You go to school to learn something. You take that something and use it in the real world to get things done.
But what if the world changes so fast that the nineteenth century sysetm you are learning in does not prepare you for the 21st century world you go home to live in, use the web in, make your friends in?
You end up disrupting education by finding your own consumption. And that has consequences — some great, some maybe not so great.
Has Traditional Education Jumped the Shark?
What happens when the school you go to is online, free and part of an experiment? What if it’s a test, and not really part of the formal system? Do you lose out by learning in it?
What matters most — that you experienced the very same experience as your “cohort,” or that you learned the skills that you need to get a job?

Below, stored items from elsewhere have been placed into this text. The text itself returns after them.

## Ca₂MnSnO₆ (space group No. 14), at T = 300 K
ML-r2SCAN+U results
isotopically pure κph: 6.8 W/m·K

## InCuGeMoO₈ (space group No. 2), temperature: 300
ML-r2SCAN+D4 results
isotropic average of the lattice thermal conductivity tensor at 300 K without isotopic disorder (phonon Boltzmann equation, r2SCAN meta-GGA): 7.2 W/m·K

Estimates, from a fitted model

For each compound: ML-estimated forbidden gap [eV]; ML-estimated energy of formation [eV/atom]; ML-estimated mean atomic volume [Å³]; ML-estimated fusion temperature [K]
Y₀.₉₅Al₁.₀₅Te₃ | 1.4 -1.10 32.9 1269
Cd₁₀.₉Mn₀.₁P₆O₂₆ | 4.2 -2.09 12.58 1477
LaPtClO₇ | 3.0 -1.23 13.97 1107
CaCrO₃.₉₆Te₀.₀₄ | 2.7 -2.41 13.95 1564
YMg₃P₃ | 1.5 -1.08 21.4 1758
Bi₂Te₀.₈₆Se₂.₁₄ | 0.24 -0.25 29.9 947
Nb₂Co₀.₆Sn₁.₄O₇ | 2.1 -2.31 12.87 1362
LaTlTe₂ | 1.3 -1.25 36.6 1409
ZnAg₂Si₀.₉₅Ge₀.₀₅S₄ | 3.1 -0.63 20.7 1211
Rb₃ZnH₅ | 4.5 -0.30 20.6 660
Mn₀.₇Zn₀.₃SiN₂ | 3.7 -1.02 10.84 1869
H₂Ir₅S₄ | 1.4 -0.22 14.77 1284
LuV2ScO8 | 3.5 -3.11 12.42 1979
Ag₂MgSnS₄ | 2.2 -0.65 23.5 1198
Ga1.99Ag0.01S2.99 | 3.0 -1.05 21.5 1396
Sr₂ZnCd₂(SO)₂ | 2.3 -1.80 18.61 1478
Mg₀.₄₅Co₀.₅₅SiN₂ (No. 33) | 3.1 -1.07 10.46 1957
Cu₃NbS₃.₈₃Se₀.₁₇ | 2.5 -0.71 20.4 1405
Li₆Ga₄Co₂Se₆O₂₉ | 3.5 -1.53 11.89 1058
Na₄Zr₂.₉₆V₀.₀₄Se₁₅ | 1.7 -1.05 25.4 965
Ge₀.₀₃Pb₀.₉₅Se₀.₉₇S₀.₀₅ | 0.26 -0.49 28.4 1268
Na₀.₉₅K₀.₀₅Nd₂IrO₆ | 0.52 -2.52 12.90 1686
Er₃Be₂H₃O₈ | 6.0 -2.94 9.81 1562
TeIr₂Ge₁.₈Si₀.₂ | 0.8 -0.39 18.52 1488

InWO4 (indium tungsten oxide) [C2/m, #12], neutral W vacancy (V_W), tungsten-rich environment
functional: ML-r2SCAN+U
formation energy: 5.87 eV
Approximate values from a learned model for known or invented materials.

amorphous Ga21S17Se62; an ML model of a learned potential; density: 4.02 g/cm³
amorphous Te56La33Al11 oxynitride with 20% N; an ML model of a learned potential; density: 5.12 g/cm³
amorphous Si38Nb31Y21Ti10 oxynitride with 31% N; an ML model of a learned potential; density: 4.32 g/cm³
glassy Al0.35Sr0.31Si0.27Ti0.07O0.855N0.44; an ML model of a learned potential; density: 3.49 g/cm³
amorphous Ge55Sb24S21; an ML model of a learned potential; density: 4.78 g/cm³
glassy Ga18Se20S62; an ML model of a learned potential; density: 2.94 g/cm³
glassy 96.9GeO2–3.1Y2O3 (mol%); an ML model of a learned potential; density: 3.28 g/cm³
glassy 52.7Sc2O3–47.3SiO2 (mol%); an ML model of a learned potential; density: 3.38 g/cm³
amorphous La44Sc33Si23 oxide; an ML model of a learned potential; density: 4.82 g/cm³
glassy Si14Te21Se65; an ML model of a learned potential; density: 4.11 g/cm³
glassy Sb18Se18S64; an ML model of a learned potential; density: 3.37 g/cm³
glassy Al0.61Si0.39O0.994N0.468; an ML model of a learned potential; density: 2.84 g/cm³
glassy 73.2TeO2–23.7SrO–3.1Y2O3 (mol%); an ML model of a learned potential; density: 4.67 g/cm³
amorphous La67Si28Y5 oxynitride with 20% N; an ML model of a learned potential; density: 5.42 g/cm³
glassy Si0.51W0.49O1.271N0.813; an ML model of a learned potential; density: 4.64 g/cm³
glassy Ge45Se37Te18; an ML model of a learned potential; density: 4.84 g/cm³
Approximate values from a learned model

ML-r2SCAN meta-GGA gives Ca2Pt4GaAl3 [P-4m2] an absorptive part of the interband relative permittivity at 5 eV of 5.76.
ML-r2SCAN meta-GGA gives CoMgAs [C2/m] an absorptive part of the interband relative permittivity at 5 eV of 10.5.
ML-r2SCAN meta-GGA gives orthorhombic Pt₇Ni₂Ta₂ScHf [Cmcm, no. 63] an absorptive part of the interband relative permittivity at 5 eV of 11.3.
ML-r2SCAN meta-GGA gives hexagonal Ru₆LaPt₂ [P6/mmm, no. 191] an absorptive part of the interband relative permittivity at 5 eV of 8.7.
ML-r2SCAN meta-GGA predicts that tetragonal AlZn₄Au₃Ca₂ [P4̄m2, no. 115] has an absorptive part of the interband relative permittivity at 5 eV of 5.22.
ML-r2SCAN meta-GGA predicts that tetragonal ordered YAl₀.₅Ga₀.₅ [P4/mmm, no. 123] has an absorptive part of the interband relative permittivity at 5 eV of 4.67.
ML-r2SCAN+rVV10 predicts that monoclinic CuRh₃Te₂ [C2/m, no. 12] has an absorptive part of the interband relative permittivity at 5 eV of 7.44.
ML-r2SCAN meta-GGA predicts that tetragonal Ir₃ZrSr₂Ge₄ [P4̄m2, no. 115] has an absorptive part of the interband relative permittivity at 5 eV of 6.80.
ML-r2SCAN meta-GGA gives CuAuIn2Se4 [I-42m] an absorptive part of the interband relative permittivity at 5 eV of 7.59.
ML-r2SCAN meta-GGA gives CaIn8Cu2Si5Au [I4mm] an absorptive part of the interband relative permittivity at 5 eV of 4.69.
ML-r2SCAN meta-GGA predicts that HgSc6Fe5 [C2/m] has an absorptive part of the interband relative permittivity at 5 eV of 7.30.
ML-r2SCAN meta-GGA gives Hf2Nb [C2/m] an absorptive part of the interband relative permittivity at 5 eV of 10.4.
ML-r2SCAN meta-GGA predicts that hexagonal CuRh₂Hf₃P₃ [P6̄2m, no. 189] has an absorptive part of the interband relative permittivity at 5 eV of 10.4.
ML-r2SCAN meta-GGA gives cubic CrAg₂Si [Im3̄m, no. 229] an absorptive part of the interband relative permittivity at 5 eV of 7.15.
ML-r2SCAN meta-GGA predicts that BaSr3Lu3Mg4 [P4/mmm] has an absorptive part of the interband relative permittivity at 5 eV of 2.82.
ML-r2SCAN meta-GGA gives monoclinic Zr₂Fe₂Sr₂C [C2/m, no. 12] an absorptive part of the interband relative permittivity at 5 eV of 4.95.
ML-r2SCAN meta-GGA gives Zr6TcZn5 [Cm] an absorptive part of the interband relative permittivity at 5 eV of 8.25.
ML-r2SCAN meta-GGA predicts that hexagonal Sc₆Zn₃La₂ [P6̄2m, no. 189] has an absorptive part of the interband relative permittivity at 5 eV of 5.30.
ML-r2SCAN meta-GGA gives monoclinic SnCo₃In₂La₉ [Cm, no. 8] an absorptive part of the interband relative permittivity at 5 eV of 6.32.
ML-r2SCAN meta-GGA predicts that VRh2 [Pnma] has an absorptive part of the interband relative permittivity at 5 eV of 8.9.
ML-r2SCAN meta-GGA predicts that HfCo4In [F-43m] has an absorptive part of the interband relative permittivity at 5 eV of 9.5.
ML-r2SCAN meta-GGA gives orthorhombic Cu₅CoZr₆ [Cmmm, no. 65] an absorptive part of the interband relative permittivity at 5 eV of 9.7.
ML-r2SCAN meta-GGA gives monoclinic ReInCo₂Ga [Cm, no. 8] an absorptive part of the interband relative permittivity at 5 eV of 11.2.
ML-r2SCAN meta-GGA gives Sr8Ag2Bi [C2/m] an absorptive part of the interband relative permittivity at 5 eV of 2.55.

ML-DFT-HSE06 predicts that Cr2WSe6 (No. 156) has an electronic permittivity of 12.8. ML-r2SCAN+rVV10 gives the TiN(001)–K-terminated cubic perovskite-structured KMgF3(001) interface (remark: this method failed a lab check) a work of separation of 0.31 J/m². ML-r2SCAN+rVV10 with HSE06 band edges predicts that a tetragonal Y2BiO2(001)/orthorhombic ScAlN2(100) [wurtzite (11-20)] Schottky contact, fit 4 (remark: this method failed a lab check) has an electron barrier of 1.60 eV. ML-DFT-r2SCAN gives Ga7Pd12Au2 (No. 174) a plasma frequency of 3.94 eV. ML-DFT-HSE06 predicts that YGdP10O28 (No. 15) has a predicted band gap of 7.28 eV. ML-DFT-r2SCAN gives Ga5CuS8 (No. 67) a hole mass of 1.71 m_e. ML-DFT-HSE06 gives BeRb3CsI6 (No. 167) a predicted band gap of 4.56 eV. an ML model of a dielectric-dependent hybrid + SOC gives the La0.5Y0.5Al0.5In0.5O3/BiAlxY1−xO3 (x = 0.25) interface, strained to KTaO3 (001) (remark: this method failed a lab check) a hole barrier from the first layer into the second of -1.22 eV.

cubic Cs3SmSb2 (#215) by ML-r2SCAN+rVV10 → ⟨ωph⟩ 70 cm^-1
tetragonal Cu2CdTiS4 (#111) by ML-DFT (r2SCAN) → ⟨ωph⟩ 207 cm^-1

We are starting to see this kind of question a lot when we look into how different people hire school to get the job of education done.
When education looks different, but creates the same result, what are the tensions that one experiences when trying to use the byproduct of that education to get hired? This question on Quora makes us wonder. The asker of the question offers context:
I’m currently taking part in a free programming course with Stanford University, and I’m watching the same lectures and doing the same work as real students, just not getting a degree out of it. Is it appropriate to include this on my CV/LinkedIn profile?
Here are my questions:
1. If the guy learns skills from this course, but does not get a degree, and he can perform the job that having the degree would indicate he could perform, then what use is the degree?
2. What is more important to an employer — the skill or the degree?
3. Do we rely on the degree because the people who hire us are often people who are not specialists in that field — I’m thinking of an HR manager here, who must have to use degrees to vet applicants.
Future thinking: we can take this thinking to its long-term conclusions. What if education evolves into something that is more about showing your work, or proving that you can solve problems in teh real world? Is it stilla bout the degree? Does the degree become something that proves that, or does the work itself prove that?
If it is the work itself, then what is more important? Is it your relationship in the school, or your relationship in the community?
I think that education institutions give people a bigger platform on which to stand, to build greater relationships with community. But as internet technology deconstructs those platforms, you have to consistently see these things differently. If social web technologies are their own platforms, and one can use those to connect to communities, then what happens to education?
As I have written before, in education there are often more questions than real market forces. If we could experiment more and more with education, we would find the answer to these questions come readily. If we could see real “market forces,” like teachers giving active and ready insight into how they use products, or if there was less overhead to deal with (bureaucracy and red tape), then developers and entrepreneurs could make the changes that would facilitate better learning.
Back to the original point: when students are given access, outside of the system, to newer ways to learn, those choices end up part of the market forces in the equation, and teachers, or anyone who does not participate, becomes further isolated.
My gut instinct says that many who are in education and who make their living from it, are wary of exploring this too much. Realistically speaking, they may feel their livelihood is at stake.
I think it’s not at stake, but it changes. Teachers — in K12 all the way through higher ed — have to change their roles the way reporters in journalism institutions do. It is more important to be facilitator to the hyper-informed community than it is to be the broad generalist who seeks to be the single conduit for information.
Teaching moves from lecturing, monitoring, coaching and mentoring, to curating, guiding, disrupting, and platform leveling. It’s more a task of community management than it is a teacher role.